(Bloomberg) -- Shares of MicroStrategy Inc. fell by the most since 2017 as the company, often used as a proxy for Bitcoin, followed the world’s largest cryptocurrency lower amid a broader selloff in risk assets.
The enterprise software maker run by Bitcoin evangelist Michael Saylor declined 26% on Monday as the price of Bitcoin hovered near a key threshold of $30,000 and the benchmark S&P 500 declined about 3.2% on concerns tightening monetary policy could throw the economy into a recession.

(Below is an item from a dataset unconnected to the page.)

23.617, 20.678], [6.316, 28.389, 20.675], [4.945, 30.725, 20.689], [7.237, 35.472, 20.684], [8.732, 33.062, 20.696], [5.815, 37.82, 20.644], [4.418, 40.174, 20.647], [4.154, 18.914, 20.61], [5.597, 42.55, 20.672], [7.969, 21.258, 20.468], [5.13, 25.989, 20.675], [6.574, 23.599, 20.6], [8.908, 28.385, 20.598], [7.538, 30.734, 20.466], [4.638, 35.43, 20.677], [6.118, 33.067, 20.609], [8.411, 37.805, 20.661], [7.004, 40.168, 20.661], [4.545, 17.51, 22.916], [5.964, 41.156, 22.916], [8.328, 19.875, 22.916], [5.491, 24.604, 22.916], [6.91, 22.239, 22.916], [4.072, 26.968, 22.916], [7.855, 29.333, 22.916], [5.018, 34.062, 22.916], [6.437, 31.697, 22.916], [8.801, 36.426, 22.916], [7.382, 38.791, 22.916], [5.727, 19.875, 22.916], [7.146, 17.51, 22.916], [4.308, 22.239, 22.916], [6.673, 26.968, 22.916], [8.092, 24.604, 22.916], [5.254, 29.333, 22.916], [9.038, 31.698, 22.916], [6.2, 36.427, 22.916], [7.619, 34.062, 22.916], [4.781, 38.791, 22.916], [8.565, 41.156, 22.916], [6.033, 18.44, 25.132], [7.452, 42.086, 25.132], [4.615, 20.805, 25.132], [6.979, 25.534, 25.132], [8.398, 23.17, 25.132], [5.56, 27.899, 25.132], [4.142, 30.263, 25.132], [6.506, 34.992, 25.132], [7.925, 32.628, 25.132], [5.088, 37.357, 25.132], [8.871, 39.721, 25.132], [8.634, 18.44, 25.132], [4.851, 42.086, 25.132], [7.216, 20.805, 25.132], [4.378, 25.534, 25.132], [5.797, 23.17, 25.132], [8.162, 27.899, 25.132], [6.743, 30.263, 25.132], [3.905, 34.992, 25.132], [5.324, 32.628, 25.132], [7.689, 37.357, 25.132], [6.27, 39.721, 25.132]]}, "run_times": ["search of a film's placings with PET-MAD (208 atoms): 312 s on 16 vCPUs (AMD EPYC).", "r²SCAN+rVV10 relaxation of a slab, 5 runs (88 to 208 atoms): 150 to 1,229 s each on 16 vCPUs (AMD EPYC, Intel Xeon).", "r²SCAN+rVV10 levels of a slab (208 atoms): 307 s on 16 vCPUs (AMD EPYC)."]}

Other crypto-exposed stocks, including top miners such as Marathon Digital Holdings, also saw sharp declines. Marathon, the largest public miner in the U.S. by market value, dropped 19%, bringing its year-to-date losses to 63%. Meanwhile, Core Scientific Inc. fell 13% to a new low and Riot Blockchain Inc. declined 19% to the lowest since November 2020.
Many crypto-related stocks will move in lockstep with Bitcoin as such companies have large amounts of the mined token on their balance sheets and can be used as a proxy by investors who do not want to directly hold Bitcoin in their portfolios.
“Crypto and equity markets are largely selling off in tandem due to a broad risk-off environment where many investors are moving to cash,” Steven McClurg, chief investment officer of Valkyrie Investments, said. “The correlation between the two asset classes has grown more pronounced in recent months because the number of publicly traded companies involved in blockchain and digital assets continues to grow, and is not likely to reverse course.”
Over the weekend, Bitcoin also fell below a key level of $33,000 after a selloff in growth and technology stocks followed moves by the Federal Reserve to boost interest rates in order to tame decades-high inflation. The tech-heavy Nasdaq 100 is suffering heavy losses, down 26% from a high in November, while the S&P 500 has shed about 15% over the same time period.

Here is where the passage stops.